Agent that uses a bisection-method heuristic algorithm to the find location with the highest probability of discovering oil.

reset()[source]: resets bounds of agent to reflect upper and lower bounds of metric space

update_config(): (UNIMPLEMENTED)

update_obs(obs, action, reward, newObs, timestep, info)[source]: record reward of current midpoint or move bounds in direction of higher reward

pick_action(state, step)[source]: move agent to midpoint or perturb current dimension

epLen: (int) number of time steps to run the experiment for

dim: (int) dimension of metric space for agent and environment

upper: (float list list) matrix containing upper bounds of agent at each step in dimension

lower: (float list list) matrix contianing lower bounds of agent at each step in dimension

perturb_estimates: (float list list) matrix containing estimated rewards from perturbation in each dimension

midpoint_value: (float list) list containing midpoint of agent at each step

dim_index: (int list) list looping through various dimensions during perturbation

select_midpoint: (bool list) list recording whether to take midpoint or perturb at given step

__init__(epLen, dim=1)[source]

Parameters

epLen – (int) number of time steps to run the experiment for
dim – (int) dimension of metric space for agent and environment

pick_action(state, step)[source]: If upper and lower bounds are updated based on perturbed values, move agent to midpoint. Else, perturb dimension by factor equal to half the distance from each bound to midpoint.

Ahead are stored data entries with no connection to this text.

First-principles data

MACE-MPA-0+D3(BJ) (machine-learned potential) predicts that triclinic C₅H₉NSe₃S [#1] has a volume of 14.1 Å³ per atom.

PBEsol+SOC gives tetragonal Al₃Mo₂Cu [#123] (biaxial ε∥ = +2%, (001) plane) a density of states within about 0.2 eV of the Fermi level of 0.563 states/eV per atom, an energy relative to the unstrained cell of 8.898 meV/atom and a mean in-plane stress, positive in tension of 4.756 GPa.

GGA-PBEsol predicts that orthorhombic Na₂SeO₄ (sodium selenate) [#63] (uniaxial [010] strain of +0.75%) has a hole mass (harmonic mean over directions) of 3.253 m_e, an energy relative to the unstrained cell of 0.087 meV/atom and a uniaxial stress, positive in tension of 0.465 GPa.

PET-OMat-S (machine-learned potential) gives orthorhombic MoRu₃ [#25] (uniaxial [010] strain of -1%) an energy relative to the unstrained cell of 1.775 meV/atom and a uniaxial stress, positive in tension of -4.008 GPa.

GGA-PBEsol predicts that monoclinic KH₂PO₃S [#8] (+3% equibiaxial strain in (001), other strain components zero) has an energy relative to the unstrained cell of 5.071 meV/atom and a mean in-plane stress, positive in tension of 2.122 GPa.

r²SCAN predicts that Ti2CuAl [Pmmm] has a lattice constant a of 2.870 Å, a lattice constant b of 3.942 Å, a lattice constant c of 10.61 Å, a density of 5.153 g/cm³, a mean distance to the nearest neighbour of 2.587 Å and a shortest distance from Ti to its first shell of neighbours of 2.512 Å.

PBE+U predicts that rhombohedral Gd₆Pd₇Cd [#148] has a lattice constant a of 13.45 Å and a lattice constant c of 5.931 Å.

vdW-DF2 predicts that tetragonal GeCO₄ [#82] has a lowest optical phonon at the zone centre (negative if imaginary) of 192.5 cm⁻¹.

GW (G0W0@r2SCAN) gives monoclinic GeH₃BCl₅NSi [#11] (pressurized to 1 GPa) a calculated band gap of 7.57 eV.

GGA-PBEsol gives rhombohedral Cm₃CdO₄ [#166] a lattice constant a of 6.907 Å, a lattice constant c of 8.554 Å, a density of 12.94 g/cm³ and a mean distance to the nearest neighbour of 2.451 Å.

r²SCAN predicts that Hg2SSe [R3m] (R3m order with 25% unlike pairs) has a lattice constant a of 4.287 Å, a lattice constant c of 42.07 Å, a density of 7.623 g/cm³ and a mean distance to the nearest neighbour of 2.608 Å.

DFT-LDA gives NiAs-type IrSn [P63/mmc] (at 12 GPa) a volume of 17.7 Å³ per atom. Measurements on IrSn (P63/mmc) at ambient pressure find a volume of 19.05 Å³/atom (diffraction).

SevenNet-0 (machine-learned potential) predicts that monoclinic CoCu₁₁ [#12] (biaxial ε∥ = +1.5%, (010) plane) has an energy relative to the unstrained cell of 2.962 meV/atom and a mean in-plane stress, positive in tension of 2.704 GPa.

GGA-PBEsol gives SnGe4Se3Te2 [I4mm] (+2% biaxial strain in the (110) plane, other dimensions held) (remark: doubtful: the gap is so narrow that the bands may be inverted) a hole mass (harmonic mean over directions) of 0.155 m_e.

DFT-LDA predicts that trigonal Au₇Zn₂ [#162] (remark: doubtful: it includes the strain energy of another functional's geometry) has a formation energy of -0.06 eV per atom.

HSE06+BSE predicts that Mg2SiO4 [P-3m1] (-2.4% biaxial strain in the (0001) plane) has a binding energy of the lowest direct exciton of 0.756 eV and a refractive index at 589 nm with excitons of 1.719. In the lab, unstrained Mg2SiO4 (forsterite) shows a refractive index of 1.67 (at 589 nm, single value for birefringent crystal).

PET-OMat-S (machine-learned potential) gives tetragonal Fe₄CoMn₃ [#123] a bulk modulus of 102 GPa.

optB86b-vdW predicts that rhombohedral Sc₄PdPt₂Ga [#166] (uniaxial [0001] strain of +1.5%) has a density of states within about 0.2 eV of the Fermi level of 0.607 states/eV per atom.

r²SCAN gives Na2O8IBr [I-4m2] a volume of 15.5 Å³ per atom.

DD-r2SCANH predicts that MgHgZn4Te6 [P3m1] has a calculated band gap of 1.46 eV.

HSE12s gives L12 LaSn3 [Pm-3m] a density of states within about 0.2 eV of the Fermi level of 0.490 states/eV per atom and a mean Fermi velocity of 6.786 10⁵ m/s.

r²SCAN gives cubic SrTiIrGa [#216] a hole mass (harmonic mean over directions) of 0.486 m_e.

HSE06+D3(BJ) predicts that monoclinic LiH₄PCO₃ [#14] (uniaxial [010] strain of -2.4%) has a volume of 9.5 Å³ per atom. As measured, unstrained LiH4PCO3 (P21/c) has a volume of 9.95 Å³/atom (85 K, diffraction).

HSE gives CaK2Se2 [P-3m1] (+1.6% biaxial strain in the (10-10) plane) a calculated band gap of 2.85 eV.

update_obs(obs, action, reward, newObs, timestep, info)[source]: If no perturbations needed, update reward to be value at midpoint. Else, adjust upper or lower bound in the direction of higher reward as determined by the perturbation step. Agent loops across each dimension separately, and updates estimated midpoint after each loop.

update_policy(k)[source]

Update internal policy based upon records.

Not used, because a greedy algorithm does not have a policy.